My goal is to overwrite the images with correctly encoded EXIF data. I've tried
exiftool -tagsfromfile sample.jpg -exif:all -charset exif=latin2 sample.jpg
but the character set stays the same.

Could you please advise? Thank you very much!

P.S.: Yes, I don't know how to select a tag the name of which contains spaces in any other way than using the wildcard.
Title: Re: Convert EXIF tags character set from Latin2 to UTF-8
Post by: Phil Harvey on November 20, 2022, 02:40:09 PM
Unfortunately the -charset exif option applies when both reading and writing, so ImageDescription will be written back with the same encoding.  Instead, you could extract to an XMP sidecar, then write it back from there:

1. exiftool "-description<imagedescription" -charset exif=latin2 -o %d%f.xmp -ext jpg DIR

2. exiftool -tagsfromfile %d%f.xmp "-imagedescription<description" -ext xmp DIR

You can add other tags you want to convert to these commands, but I wouldn't suggest using a blunt instrument like -exif:all.

- Phil

P.S. Tag names don't contain spaces.  See FAQ 2 (https://exiftool.org/faq.html#Q2).
Title: Re: Convert EXIF tags character set from Latin2 to UTF-8
Post by: edison23 on November 22, 2022, 04:55:58 AM
Thanks, Phil, for the solution and explanation! :) It works great on the description field.
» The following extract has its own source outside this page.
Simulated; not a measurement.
{"formula": "Hf5Ge3", "space_group": "P6_3/mcm", "property": "dilute substitutional solute", "of": {"solute": "Bi"}, "method": {"name": "r²SCAN supercell, relaxed in a fixed cell and corrected for its strain", "program": "dft", "known_error": "In pure non-magnetic metals, plain r²SCAN missed 22 measured heats of solution by 0.13 eV on average and up to 0.5, 32 changes of volume by 0.6 Å³ and up to 3.8, with transition metals' the worst, and 18 bindings with a vacancy by 0.07 eV and up to 0.2, and all three heats at saturation were 0.3 to 0.7 eV too high; no compound was checked."}, "notes": ["One atom of Bi took the place of one of Ge or Hf in a supercell of 48 atoms that repeats every 9.7 Å, and the atoms were relaxed in the fixed cell. Each of three unlike sites was calculated.", "An element's sites are numbered in the order in which the structure lists them.", "The values leave out spin–orbit coupling."], "structure": {"cell": {"a": 7.96, "c": 5.53}, "sites": [["Hf", "4d", "1/3", "2/3", 0], ["Hf", "6g", 0.2525, 0, 0.25], ["Ge", "6g", 0.6109, 0, 0.25]], "relaxed_in": "r²SCAN", "starting_structure": "a calculated one from the Materials Project"}, "values": {"replaces": "Ge", "heat_of_solution_from_its_element_eV": 0.88, "chemical_potential_of_the_replaced_atom_for_that_heat_from_its_element_eV": -1.13, "heat_of_solution_at_saturation_eV": 0.88, "change_of_volume_Å3_per_solute_atom": 10.8}, "ground_state": {"method": "r²SCAN", "program": "dft", "energy_above_hull_meV_per_atom": 8, "magnetic_order": "none"}, "notes_on_the_results": {"notes": ["Its heat of solution on Ge is 0.88 eV, counted from rhombohedral Bi (space group R-3m). That is for the growth of the host that favours the solute most, with a chemical potential, counted from the element at 0 K, of −1.13 eV for Ge, in equilibrium with solid Hf₃Ge₂ from the Materials Project and solid Hf₂Ge from the Materials Project. The heat would be 2.79 eV on Hf2 and 3.22 eV on Hf1, in the growth that favours each. None of the compounds of Bi that were calculated would form first in that growth, so the heat at saturation is the same. The higher the heat at saturation, the less dissolves.", "With the Bi on Ge, relaxing moves the nearest atoms: 9 Hf by 0.10 Å outwards on average. The Bi stays on the site, and as nearest neighbours has 9 Hf at 2.84 to 3.09 Å and 2 Ge at 3.28 Å. By the cell's stress and the host's bulk modulus, each atom of Bi would swell the crystal by 10.8 Å³, or 57% of a mean atom's volume. For the fixed cell's strain, 0.04 eV has been taken off its energy there. This state has no moments, and no run started with one on the solute.", "On Hf2 the Bi would change the volume by +9.4 Å³, and has 5 Ge at 2.84 to 3.22 Å and 4 Hf at 3.28 to 3.41 Å. On Hf1 it would change the volume by +10.1 Å³, and has 2 Hf at 2.72 Å and 6 Ge at 2.95 Å.", "No site between the atoms was calculated. Each cell was relaxed again after the Bi had been pushed 0.3 Å off its place, so that no symmetry could hold it. That gained no more than 0.02 eV. A lower form may still have been missed. Zero-point motion and the entropy of vibrations are left out."]}, "run_times": {"this_property": ["Choice of a supercell: 2 s on 16 vCPUs (AMD EPYC).", "r²SCAN single point (16 atoms, 588 k-points): 23 s on 16 vCPUs (AMD EPYC).", "r²SCAN single point, 5 runs: from 24 s (16 atoms, 588 k-points) to 5.7 min (48 atoms, 196 k-points) on 16 vCPUs (AMD EPYC), summing to 14 min.", "r²SCAN relaxation in a fixed cell, 9 runs (48 atoms, 3×3×3 k-mesh): from 47 s to 2.6 min (both of those: 5 steps) on 16 vCPUs (AMD EPYC), summing to 14 min.", "Together these used 7.5 vCPU-hours.", "Its runs, timed or not, include those on the perfect crystal, but not any shared ones behind its elements' energies and its competing phases."]}}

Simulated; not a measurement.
{"formula": "C16H24CoN6O12", "space_group": "P-1", "property": "Bader charges", "method": {"name": "r²SCAN+rVV10, with Bader's analysis of the density", "program": "our DFT code", "known_error": "In our tests on over 100 crystals, our DFT code's and VASP's mean charges of an element differed by 0.01 e in the median, and by about 0.3 e at most, in perchlorates, where our DFT code's match a calculation with all the electrons."}, "notes": ["Sites are numbered by element in the order of the structure's list, and are given only where an element's atoms differ by 0.05 e or more.", "A Bader charge is not an oxidation state: in a salt it's usually smaller, and in an alloy it also counts how the atoms share the space.", "Our own script averages the atoms' charges, and gives any maximum of the density on a bond between two like atoms of a non-metal or metalloid to those atoms.", "The remaining notes are on the crystal's structure and ground state.", "Without a U, the gap in r²SCAN+rVV10 of a compound with moments on an open d shell can be several times too narrow.", "r²SCAN+rVV10 can choose the wrong magnetic order, or give one to a crystal that really has none."], "caution": "The crystal's structure or ground state is in some doubt; see the notes after the results.", "structure": {"cell": {"a": 6.742, "b": 8.709, "c": 9.162, "alpha": 86.03, "beta": 76.21, "gamma": 90.68}, "sites": [["N", "2i", 0.1722, 0.0039, 0.1589], ["N", "2i", 0.3233, 0.4585, 0.2161], ["N", "2i", 0.3673, 1, 0.3197], ["H", "2i", 0.019, 0.5228, 0.2692], ["H", "2i", 0.0997, 0.7479, 0.5442], ["H", "2i", 0.103, 0.4408, 0.0921], ["H", "2i", 0.1769, 0.6327, 0.1153], ["H", "2i", 0.2079, 0.1946, 0.7794], ["H", "2i", 0.2449, 0.2497, 0.9349], ["H", "2i", 0.2535, 0.504, 0.4435], ["H", "2i", 0.4032, 0.6499, 0.3194], ["H", "2i", 0.4434, 0.874, 0.1203], ["H", "2i", 0.4169, 0.6661, 0.8218], ["H", "2i", 0.4844, 0.9687, 0.3689], ["H", "2i", 0.484, 0.5261, 0.6384], ["Co", "1a", 0, 0, 0], ["C", "2i", 0.0877, 0.0928, 0.2735], ["C", "2i", 0.1062, 0.8367, 0.7315], ["C", "2i", 0.1449, 0.5166, 0.1702], ["C", "2i", 0.183, 0.1688, 0.5175], ["C", "2i", 0.2088, 0.0916, 0.3761], ["C", "2i", 0.3409, 0.9494, 0.1895], ["C", "2i", 0.3771, 0.5255, 0.3424], ["C", "2i", 0.4494, 0.3632, 0.1343], ["O", "2i", 0.03, 0.254, 0.5515], ["O", "2i", 0.1477, 0.1981, 0.8882], ["O", "2i", 0.181, 0.8595, 0.8398], ["O", "2i", 0.195, 0.7543, 0.6232], ["O", "2i", 0.3104, 0.1458, 0.5958], ["O", "2i", 0.4242, 0.3074, 0.0188]], "relaxed_in": "r²SCAN+rVV10", "starting_structure": "a measured one from the Crystallography Open Database"}, "values": {"mean_charges_e": {"N": -1.31, "H": 0.26, "Co": 1.43, "C": 0.95, "O": -1.25}, "charges_of_unlike_sites_e": {"H1": 0.06, "H2": 0.66, "H3": 0.05, "H4": 0.07, "H5": 0.64, "H6": 0.65, "H7": 0.05, "H8": 0.04, "H9": 0.19, "H10": 0.1, "H11": 0.55, "H12": 0.06, "C1": 0.46, "C2": 1.7, "C3": 0.32, "C4": 1.78, "C5": 0.44, "C6": 1.09, "C7": 0.35, "C8": 1.5}, "mean_basin_volumes_Å3": {"N": 12.3, "H": 4.8, "Co": 9.4, "C": 7.4, "O": 16.6}}, "ground_state": {"method": "r²SCAN+rVV10", "program": "our DFT code", "energy_above_hull_meV_per_atom": 147, "magnetic_order": "ferromagnetic", "kind_of_order_is_decided_in_this_method": false}, "notes_on_the_results": {"notes": ["The remaining notes are on the crystal's structure and ground state.", "Its volume ends 9% smaller than in the measured structure from which it began. The calculation leaves out thermal and zero-point expansion.", "The magnetic order is undecided, since the lowest states are too close to rank with confidence."]}, "run_times": {"this_property": ["Our DFT code, r²SCAN+rVV10 single point with Bader charges (59 atoms, 90 k-points, spin-polarised): 3.1 min on 16 vCPUs (AMD EPYC)."]}}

I have there another field `usercomment` that Exiftool reads correctly (the diacritics displays well) but Piwigo doesn't, even if I try to convert it using your method. But that doesn't have to do anything with Exiftool, I guess.
Title: Re: Convert EXIF tags character set from Latin2 to UTF-8
Post by: Phil Harvey on November 22, 2022, 07:01:54 AM
This only works for "string" format tags (see the EXIF Tag Name documentation (https://exiftool.org/TagNames/EXIF.html)).  UserComment is "undef", and includes an encoding parameter, so the encoding is known and shouldn't be an issue.  It is a bug in Piwigo if it can't interpret the encoding parameter properly.

- Phil